In the heart of Patagonia is a treasure of a store, Global Arts Gallery owned by Adrienne, an old friend of George’s, and farther down the street is the Wagon Wheel, a wild-west saloon and the only bar in dozens of miles. It was here that we often gathered for a cool beer and to share a thousand stories.

Our visit to this area was not just about play and discovery. We also worked hard. We conducted seven interviews, continued our search for corporate sponsorship (when will Ford Motor Company wake up and understand what we and Rocinante Tres are doing?), added dozens of new subscribers, and wrote day and night. Salli finished her project for the Willamette Writers Conference, and I published one short story, A Cowboy in Camelot, completed another, and continued work on one of my novels.

And what we’ve learned is that it’s not enough to merely dream. One must also take the dare to make those dreams reality, and drive the road that is less known and more dangerous.

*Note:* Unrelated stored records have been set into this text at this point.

DFT results

| crystal | symmetry | system | theory | remark | result | experiment |
|---|---|---|---|---|---|---|
| AsTaO4 | Cmmm | started as P-1 | HSE06@PBE | - | calculated E_gap 2.12 eV | - |
| tetragonal perovskite BaTiO3 | - | - | DFT-PBEsol | without LO-TO splitting | highest-frequency Γ mode without LO–TO splitting 524 cm-1 | highest zone-centre phonon = 519 cm⁻¹ (polycrystal, Raman) |
| CaHF | F-43m | - | GW (G₀W₀@PBE) | - | calculated E_gap 8.03 eV | - |
| ordered Sn0.125Ge0.125Si0.75 | R3m, no. 160 | under biaxial strain of +3.6% in the (0001) plane, other dimensions fixed | DFT-PBE | - | lowest ω_opt(Γ) (< 0 if imaginary) 97.15 cm-1 | - |
| Ge2SiN4 | I-42d | -1.5% uniaxial strain along [100] | MACE-MPA-0+D3(BJ) (machine-learned potential) | - | E_strain 1.412 meV atom⁻¹; longitudinal stress in uniaxial tension (+) or compression (−) -2.729 GPa | - |
| ScCuCdAl | F-43m | on the lattice of ScAuCdAl | DFT (LDA) | - | density of electronic states g(E) within roughly 0.2 eV on either side of the Fermi level 0.385 states/eV per atom; avg. Fermi velocity vF 6.240 10⁵ m/s | - |
| Cr4AlGeC2 | P-6m2, no. 187 | - | DFT-PBEsol | - | density of electronic states g(E) within roughly 0.2 eV on either side of the Fermi level 0.895 states/eV per atom | - |
| Mg3CdN | Pm-3m, no. 221 | - | DFT-PBE | - | V/N 16.7 Å3/atom | - |
| TiBiAl2O6 | R3, no. 146 | - | DFT-PBEsol | - | density 6.557 g/cc; mean NN distance 1.947 Å; a-axis lattice constant 5.182 Å; unit cell dimension c 13.29 Å; mean distance between the aluminum site and the 6 closest atoms 1.932 Å | - |
| Li2TaNbO6 | P4/m | at 10 GPa | DFT-PBE | - | V/N 10.9 Å3/atom | - |
| NbW3 | P4/mmm | - | DFT-PBEsol | - | a-axis lattice constant 4.492 Å; unit cell dimension c 3.177 Å; density 16.69 g/cc; mean NN distance 2.751 Å; distance from tungsten to the closest atom in its first coordination shell 2.751 Å; maximum distance from W to its first-shell neighbors 2.751 Å | - |
| Fe2CuNi | P3m1, no. 156 | - | LAK | - | density of electronic states g(E) within roughly 0.2 eV on either side of the Fermi level 0.636 states/eV per atom; avg. Fermi velocity vF 3.709 10⁵ m/s; electron spin polarization in an energy window around EF -61.06 %; maximum local spin moment 2.912 μB | - |
| ordered Ga0.75In0.25As | P3m1, no. 156 | - | DFT-PBEsol | - | density 5.391 g/cc; mean NN distance 2.475 Å; a-axis lattice constant 4.062 Å; unit cell dimension c 13.44 Å; mean distance between the arsenic site and the 4 closest atoms 2.500 Å | - |
| CuSi2 | I4/mcm, no. 140 | - | PET-OMat-S (machine-learned potential) | - | V/N 14.0 Å3/atom | - |
| TiTaNbRu3 | Pmm2, no. 25 | at 2 GPa | DFT (r2SCAN) | - | V/N 15.2 Å3/atom | - |
| AgPb3 | Pm-3m, no. 221 | - | r²SCAN+D3(BJ) | doubtful: the k-mesh, or the interpolation on it, may be too coarse | density of electronic states g(E) within roughly 0.2 eV on either side of the Fermi level 0.504 states/eV per atom; avg. Fermi velocity vF 6.991 10⁵ m/s | - |
| MgLaYO4 | I4mm | at 4 GPa | DFT (r2SCAN) | - | electron effective mass m* 0.54 m_0 | - |
| ordered Cd0.5Zn0.5WO4 | P2, no. 3 | (100) biaxial strain, ε = -0.8% | PBE0 | - | calculated minimum direct energy gap 5.097 eV | - |
| CoB | Pnma, no. 62 | uniaxial strain ∥ [010]: -1.2% | PET-OMat-S (machine-learned potential) | - | V/N 7.7 Å3/atom | unstrained CoB (Pnma): volume = 7.86 Å³/atom (diffraction) |
| HfNi2Si2 | I4/mmm | +2% biaxial strain in the (100) plane | DFT-PBEsol | - | unit cell dimension c 9.796 Å; density 8.683 g/cc; mean NN distance 2.380 Å; distance from hafnium to the closest atom in its first coordination shell 2.867 Å; maximum distance from Hf to its first-shell neighbors 3.136 Å; strain component in the direction normal to (100) -2.147 % | - |
| Ag2ZnSiH8 | P3m1, no. 156 | - | DFT (r2SCAN) | - | E_form 0.38 eV per atom | - |
| Sn2HfSiO8 | P2, no. 3 | - | DFT-PBEsol | - | electron effective mass m* 0.32 m_0 | - |
| ordered K0.5Li0.5TaO3 | R3, no. 146 | - | optB88-vdW | doubtful: it includes the strain energy of another functional's geometry | E_form -3.00 eV per atom | - |
| KCu4Se3 | P4/mmm, no. 123 | uniaxial strain ∥ [100]: +1.2% | DFT-PBEsol | - | density of electronic states g(E) within roughly 0.2 eV on either side of the Fermi level 0.395 states/eV per atom; E_strain 0.388 meV atom⁻¹; longitudinal stress in uniaxial tension (+) or compression (−) 0.607 GPa | - |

We drove into Patagonia in the dark winter month of January, expecting to stay only a few weeks. We moved into a wonderful and picturesque place, the Patagonia RV Park , perched on the edge of town alongside a road that sweeps into the mountains and down to the wild and porous border, the most notorious lawless corridor for drug and human smugglers. But once here we began to make contacts with a number of remarkable people and forming new friendships. Seeing that our intended route east was still locked in winter ice and snow, we stayed. Now understand, Patagonia isn’t large. The town is less than ten blocks long, and the area population is under 1,000—yet Patagonia boasts a vibrant community of artists, artisans, writers, cowboys, eco-actives, and even a delightful public radio station, KPUP, that we begin and end our day listening to.


Over a mile high, the San Rafael Valley stretches from beyond the horizons in every direction. One night, two friends and we drove here to witness the rise of the full moon, and toast its rebirth with wine, a good telescope and hoots.

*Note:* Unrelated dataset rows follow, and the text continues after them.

Calculated properties

compound  symmetry  case  functional  remark  result
LuPtGa  Pnma, no. 62  r2SCAN-relaxed structure, b < a < c  LAK  -  ballistic conductance per area (across the (111) plane) 0.540 ×10¹⁵ S/m²
LuRu  Pm-3m, no. 221  -  r2SCAN meta-GGA  not checked against measurements  ballistic conductance per area (across the (001) plane) 0.984 ×10¹⁵ S/m²; ballistic conductance per area (across the (110) plane) 1.09 ×10¹⁵ S/m²; ballistic conductance per area (across the (111) plane) 1.11 ×10¹⁵ S/m²; ballistic conductance per area (mean over all planes) 1.07 ×10¹⁵ S/m²
Nb3Te4  P63/m, no. 176  r2SCAN lattice parameters and atomic positions  HSE06 hybrid DFT  without dispersion, so weakly bound layers or chains may lie too far apart  ballistic conductance per area (across the (0001) plane) 0.289 ×10¹⁵ S/m²; ballistic conductance per area (across the (10-10) plane) 0.0377 ×10¹⁵ S/m²; ballistic conductance per area (across the (11-20) plane) 0.0380 ×10¹⁵ S/m²; ballistic conductance per area (across the (10-11) plane) 0.269 ×10¹⁵ S/m²
NiPdAs  P-62m, no. 189  r2SCAN lattice parameters and atomic positions  r2SCAN meta-GGA  -  ballistic conductance per area (across the (0001) plane) 0.633 ×10¹⁵ S/m²; ballistic conductance per area (across the (10-10) plane) 0.567 ×10¹⁵ S/m²; ballistic conductance per area (across the (11-20) plane) 0.589 ×10¹⁵ S/m²; ballistic conductance per area (across the (10-11) plane) 0.603 ×10¹⁵ S/m²
CsCl-type MgPd  -  r2SCAN lattice parameters and atomic positions  HSE06 hybrid DFT  the lattice has imaginary phonons at 295 K in one or more functionals  ballistic conductance per area (across the (001) plane) 0.874 ×10¹⁵ S/m²; ballistic conductance per area (across the (110) plane) 0.909 ×10¹⁵ S/m²; ballistic conductance per area (across the (111) plane) 0.985 ×10¹⁵ S/m²
A15 Mo3Ir  -  r2SCAN lattice parameters and atomic positions  r2SCAN + SOC  the lattice has imaginary phonons at 295 K in one or more functionals  ballistic conductance per area (across the (001) plane) 0.609 ×10¹⁵ S/m²; ballistic conductance per area (across the (110) plane) 0.677 ×10¹⁵ S/m²; ballistic conductance per area (across the (111) plane) 0.719 ×10¹⁵ S/m²
YCo2B2  I4/mmm, no. 139  -  r2SCAN meta-GGA  not checked against measurements  ballistic conductance per area (across the (001) plane) 0.665 ×10¹⁵ S/m²; ballistic conductance per area (across the (100) plane) 0.428 ×10¹⁵ S/m²; ballistic conductance per area (across the (110) plane) 0.477 ×10¹⁵ S/m²; ballistic conductance per area (across the (101) plane) 0.478 ×10¹⁵ S/m²; ballistic conductance per area (across the (111) plane) 0.484 ×10¹⁵ S/m²; ballistic conductance per area (mean over all planes) 0.523 ×10¹⁵ S/m²
La4C2Cl5  Immm, no. 71  r²SCAN geometry, a < b < c setting  r2SCAN + SOC  without dispersion, so weakly bound layers or chains may lie too far apart  ballistic conductance per area (across the (001) plane) 0.0106 ×10¹⁵ S/m²; ballistic conductance per area (across the (100) plane) 0.213 ×10¹⁵ S/m²; ballistic conductance per area (across the (010) plane) 0.0629 ×10¹⁵ S/m²; ballistic conductance per area (across the (110) plane) 0.191 ×10¹⁵ S/m²; ballistic conductance per area (across the (101) plane) 0.208 ×10¹⁵ S/m²; ballistic conductance per area (across the (011) plane) 0.0574 ×10¹⁵ S/m²
Zr5GaSn3  P63/mcm  r2SCAN structure  r2SCAN + SOC  -  ballistic conductance per area (across the (0001) plane) 0.453 ×10¹⁵ S/m²; ballistic conductance per area (across the (10-10) plane) 0.237 ×10¹⁵ S/m²; ballistic conductance per area (across the (11-20) plane) 0.239 ×10¹⁵ S/m²; ballistic conductance per area (across the (10-11) plane) 0.398 ×10¹⁵ S/m²
Au2Al  Pnma  r2SCAN structure, axes b < a < c  LAK  -  ballistic conductance per area (across the (001) plane) 0.386 ×10¹⁵ S/m²; ballistic conductance per area (across the (100) plane) 0.513 ×10¹⁵ S/m²; ballistic conductance per area (across the (010) plane) 0.580 ×10¹⁵ S/m²; ballistic conductance per area (across the (110) plane) 0.555 ×10¹⁵ S/m²; ballistic conductance per area (across the (101) plane) 0.472 ×10¹⁵ S/m²; ballistic conductance per area (across the (011) plane) 0.558 ×10¹⁵ S/m²
Ba3Hg10In  Immm  r2SCAN structure, axes a < b < c  LAK  -  ballistic conductance per area (across the (001) plane) 0.253 ×10¹⁵ S/m²; ballistic conductance per area (across the (100) plane) 0.288 ×10¹⁵ S/m²; ballistic conductance per area (across the (010) plane) 0.215 ×10¹⁵ S/m²; ballistic conductance per area (across the (110) plane) 0.277 ×10¹⁵ S/m²; ballistic conductance per area (across the (101) plane) 0.290 ×10¹⁵ S/m²; ballistic conductance per area (across the (011) plane) 0.229 ×10¹⁵ S/m²
PdSn4  Ccce, no. 68  r²SCAN meta-GGA geometry, axes labelled b, a, c from longest to shortest  DFT (PBEsol)  -  ballistic conductance per area (across the (001) plane) 0.421 ×10¹⁵ S/m²; ballistic conductance per area (across the (100) plane) 0.427 ×10¹⁵ S/m²; ballistic conductance per area (across the (010) plane) 0.384 ×10¹⁵ S/m²; ballistic conductance per area (across the (110) plane) 0.431 ×10¹⁵ S/m²; ballistic conductance per area (across the (101) plane) 0.423 ×10¹⁵ S/m²; ballistic conductance per area (across the (011) plane) 0.430 ×10¹⁵ S/m²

We also had the good fortune to reunite with old friends I lived near in Pacifica more than four decades earlier. And we had the sad experience of saying good-bye to Mike Haggerty, the patriarch of this unique family that also made dreams and daring their life motto.

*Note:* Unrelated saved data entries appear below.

Computed values

formula  symmetry  case  method  result
Cu3WSe5  P-3  -  r2SCAN+rVV10  volumetric mass density 6.90 g cm⁻³; energy relative to the most stable decomposition products 37 meV atom⁻¹; cohesive energy 4.11 eV atom⁻¹; DOS at E_F 0.33 per eV per atom
FeHfZrS5  C2/m  -  r2SCAN+rVV10  volumetric mass density 4.63 g cm⁻³; energy relative to the most stable decomposition products 69 meV atom⁻¹; cohesive energy 5.54 eV atom⁻¹; DOS at E_F 0.27 per eV per atom
GaInCa₂ON₂  Pnma, no. 62  -  r2SCAN  volumetric mass density 4.89 g cm⁻³; cohesive energy 4.38 eV atom⁻¹
In₂TeSe₅  P1, no. 1  -  r2SCAN+rVV10  volumetric mass density 5.48 g cm⁻³; energy relative to the most stable decomposition products 24 meV atom⁻¹; cohesive energy 3.07 eV atom⁻¹; DOS at E_F 0.02 per eV per atom
Fe₆TaTi  P-6m2, no. 187  -  r2SCAN  volumetric mass density 9.04 g cm⁻³; cohesive energy 5.00 eV atom⁻¹; DOS at E_F 0.74 per eV per atom
AgPdNbO4  Cc  -  r2SCAN  volumetric mass density 7.12 g cm⁻³; energy relative to the most stable decomposition products 29 meV atom⁻¹; cohesive energy 5.17 eV atom⁻¹; DOS at E_F 0.06 per eV per atom
FeCoHoCl₇  P-1, no. 2  -  r2SCAN+U+rVV10  volumetric mass density 3.95 g cm⁻³; energy relative to the most stable decomposition products -1 meV atom⁻¹
Al₄Co₂Mn  R-3m, no. 166  -  r2SCAN  volumetric mass density 5.05 g cm⁻³; energy relative to the most stable decomposition products 22 meV atom⁻¹; cohesive energy 4.27 eV atom⁻¹; DOS at E_F 0.33 per eV per atom
MoHfZnO₆  P-1, no. 2  -  r2SCAN  volumetric mass density 7.03 g cm⁻³; energy relative to the most stable decomposition products 23 meV atom⁻¹; cohesive energy 5.96 eV atom⁻¹
O₄Al₄F₁₆  P-1, no. 2  -  r2SCAN+rVV10  volumetric mass density 2.94 g cm⁻³; energy relative to the most stable decomposition products 27 meV atom⁻¹; cohesive energy 4.31 eV atom⁻¹
Mn₃Si₈B₄₈  Pm, no. 6  -  r2SCAN  volumetric mass density 2.72 g cm⁻³; energy relative to the most stable decomposition products 27 meV atom⁻¹; cohesive energy 5.89 eV atom⁻¹; DOS at E_F 0.12 per eV per atom
Sn₄C  I4₁/a, no. 88  -  r2SCAN  volumetric mass density 6.13 g cm⁻³; energy relative to the most stable decomposition products 454 meV atom⁻¹; cohesive energy 3.68 eV atom⁻¹; DOS at E_F 0.00 per eV per atom
WTiInN₂  P-3m1, no. 164  no spin  r2SCAN  volumetric mass density 9.67 g cm⁻³; cohesive energy 5.83 eV atom⁻¹; DOS at E_F 0.337 per eV per atom
TcCCl7  P-1  -  r2SCAN+rVV10  volumetric mass density 2.81 g cm⁻³; energy relative to the most stable decomposition products 59 meV atom⁻¹; cohesive energy 3.27 eV atom⁻¹; DOS at E_F 0.29 per eV per atom
GeNbO  Amm2, no. 38  -  r2SCAN  volumetric mass density 6.09 g cm⁻³; energy relative to the most stable decomposition products 124 meV atom⁻¹; cohesive energy 5.82 eV atom⁻¹; DOS at E_F 0.26 per eV per atom
Fe₄CrLu₂Ca₃C₁₀  Amm2, no. 38  -  PBEsol  volumetric mass density 6.03 g cm⁻³; energy relative to the most stable decomposition products 124 meV atom⁻¹; DOS at E_F 0.47 per eV per atom
Y₇B₃  Cmcm, no. 63  -  r2SCAN  volumetric mass density 4.56 g cm⁻³; energy relative to the most stable decomposition products 73 meV atom⁻¹; cohesive energy 4.95 eV atom⁻¹; DOS at E_F 0.74 per eV per atom
Ir2O3F  Amm2  -  r2SCAN  volumetric mass density 11.19 g cm⁻³; energy relative to the most stable decomposition products 133 meV atom⁻¹; cohesive energy 4.87 eV atom⁻¹; DOS at E_F 0.43 per eV per atom
Ge₂MoO₇  P2₁/m, no. 11  -  r2SCAN+rVV10  volumetric mass density 4.71 g cm⁻³; energy relative to the most stable decomposition products 160 meV atom⁻¹; cohesive energy 5.22 eV atom⁻¹
WAlSr₃N₅  P-1, no. 2  -  r2SCAN  volumetric mass density 5.50 g cm⁻³; energy relative to the most stable decomposition products 33 meV atom⁻¹; cohesive energy 5.33 eV atom⁻¹
TiCa₄As₄  P2₁2₁2₁, no. 19  -  r2SCAN  volumetric mass density 3.73 g cm⁻³; cohesive energy 4.01 eV atom⁻¹
NbInF₈  Cmmm, no. 65  -  r2SCAN+rVV10  volumetric mass density 4.61 g cm⁻³; energy relative to the most stable decomposition products 88 meV atom⁻¹; cohesive energy 4.72 eV atom⁻¹
NdFeTe3  Cmcm  -  r2SCAN+rVV10  volumetric mass density 7.27 g cm⁻³; energy relative to the most stable decomposition products 95 meV atom⁻¹; DOS at E_F 0.38 per eV per atom
BaSrBe4P4  Cmmm  -  r2SCAN  volumetric mass density 3.65 g cm⁻³; energy relative to the most stable decomposition products 5 meV atom⁻¹; cohesive energy 4.10 eV atom⁻¹
Au2TiSi  Pmmm  -  r2SCAN  volumetric mass density 11.93 g cm⁻³; energy relative to the most stable decomposition products 68 meV atom⁻¹; cohesive energy 4.38 eV atom⁻¹; DOS at E_F 0.51 per eV per atom
MnMg₃O₄  R-3m, no. 166  -  r2SCAN  volumetric mass density 4.12 g cm⁻³; energy relative to the most stable decomposition products 22 meV atom⁻¹; cohesive energy 5.15 eV atom⁻¹
MnLaBaF₇  P2₁2₁2₁, no. 19  -  r2SCAN+U  volumetric mass density 5.08 g cm⁻³; energy relative to the most stable decomposition products 71 meV atom⁻¹
Cu3ZnO4  P-43n  -  r2SCAN  volumetric mass density 6.60 g cm⁻³; energy relative to the most stable decomposition products 60 meV atom⁻¹; cohesive energy 3.99 eV atom⁻¹
NiTi₅N  P4/nmm, no. 129  -  r2SCAN  volumetric mass density 5.31 g cm⁻³; energy relative to the most stable decomposition products 70 meV atom⁻¹; cohesive energy 5.38 eV atom⁻¹; DOS at E_F 0.71 per eV per atom
Zn₅AgCo₄  P4/mmm, no. 123  -  PBEsol  volumetric mass density 9.21 g cm⁻³; energy relative to the most stable decomposition products 79 meV atom⁻¹; DOS at E_F 1.23 per eV per atom
Hf₂AuO₅  P2₁/c, no. 14  -  r2SCAN+U  volumetric mass density 9.79 g cm⁻³
Zn₄BaO₅  P1, no. 1  -  r2SCAN  volumetric mass density 5.70 g cm⁻³; energy relative to the most stable decomposition products 49 meV atom⁻¹; cohesive energy 4.05 eV atom⁻¹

Now the time arrives when we pull up stakes, repack our goods, and head east into the sunrise. We leave this magical spot knowing that one-day we will return. But we must move forward, driven, as I said, by dreams and daring.

Rocinante Tres’ gas tank is filled, Hardscribble House II’s storage is packed, and our hearts and minds blaze with the dreams and daring that brought us here and will lead us to the next chapter of our journey, New Mexico.

Thank you all for accompanying us on this remarkable journey, The Authors Road. And thank you for your encouraging notes of support and appreciation.

We dream, we dare, we move on ….


Just up the road where we’ve lived for a few months is this ominous warning sign.

Staying for a prolonged time has allowed us to sample the many wonders of this historic area. We never tire of venturing to the tops of the mountains to view the stunning San Rafael Valley . . .

Or learn of the area’s amazing history. . .


Ella explores the last remaining adobe structure of the ghost town of Harshaw, a community that once numbered in the thousands.

Downtown Patagonia provides a constant reminder of the contrast between old and new.

(Left to right) An afternoon quaff with JB Miller, journalist for the Nogales International and Valley Times, and authors Phil Caputo and Jim Fergus. Serving them is the always effervescent Tammie. Missing is the 'chairman of the board,' Jim Harrison.

Salli works inside Hardscribble House II, at her “office,” our dining room table.

George's "office" using a stool, a sofa and a laptop to write what he calls his 'stool samples.'

Life exists because it reproduces, but it evolves because it dreams and dares. And we, Salli and I, are no different.

From the earliest times, our most ancient ancestors dreamed and dared. Because of this they crawled from a primal sea to forage on nascent land. Later, much later, we grew bored rooting about on forest floors and learned to climb trees in search of something better. What followed has been millions of years of dreaming and daring; first, descending those protective trees and walking upright, away from our birthplace and into far lands. Then crafting those same trees we once called home into boats that carried us to still more distant lands. Soon, we inhabited the entire planet and could combine our thinking and resources into wagons and trains, autos and planes, space capsules and lunar landers that carried us farther still. And all because we could dream and dare.

For Salli and me, the same has been true. More than a year ago we began this dream, and six months ago we began the dare of hitting the road. Now, after departing our home of Portland, Oregon, we’ve driven more than 2,000 miles, through four states, and have met and interviewed two-dozen leading writers.